At 11:30 a.m., team Cabrera met with a lobbyist for the Mosholu Montefiore Community Center to talk about youth programs — or lack thereof — in Cabrera’s district.
Half an hour later, Carole Post, the commissioner of the Department of Information Technology and Telecommunications (DoITT), briefed the new technology chairman about the city’s programs. (Did you know “hundreds” of hackers try to infiltrate the city’s databases on a daily basis?)
“I’m hungry,” Cabrera says at 1 p.m., the starting time for that day’s stated meeting. Instead, Cabrera, Faulkner and Myrie mull housing legislation before heading over to the Emigrant Savings building, two blocks away, where the Council has been meeting while the Council chambers at City Hall are renovated.

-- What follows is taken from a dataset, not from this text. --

Machine-learning estimates, not calculations

[surrogate r2SCAN+rVV10] P-3m1 Ni2In3(10-10) on a P63/mmc MoS2(0001) substrate (remark: this method failed a lab check: work of separation): interfacial work of separation = 0.9 J m-2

Cabrera walks in and immediately starts talking to Jamie Van Bramer, who worked with the Related Companies while they were trying to push through the mall plan for the Kingsbridge Armory. He then dips into a back room, where Brooklyn Council member Lewis Fidler has, thankfully for Cabrera’s stomach, provided Hannukah donuts.
Finally, the stated meeting begins with about an hour of ceremonial gestures and photo ops, followed by voting on a bill and then the introduction of Cabrera’s gang violence prevention resolution.
Earlier in the day, Cabrera said he would much rather be “in the field,” going to schools, talking to constituents on the street. But it all ties together, Faulkner says.
After the anti-gay attacks in his district, Cabrera had the opportunity to walk around Morris Heights with the most powerful politician in the Council, Speaker Christine Quinn. Faulkner says residents recognized Cabrera. Quinn came away impressed.
“If you’re taking care of business back home [in the district],” Faulkner says, “it gives you credibility down here [in the Council chambers].”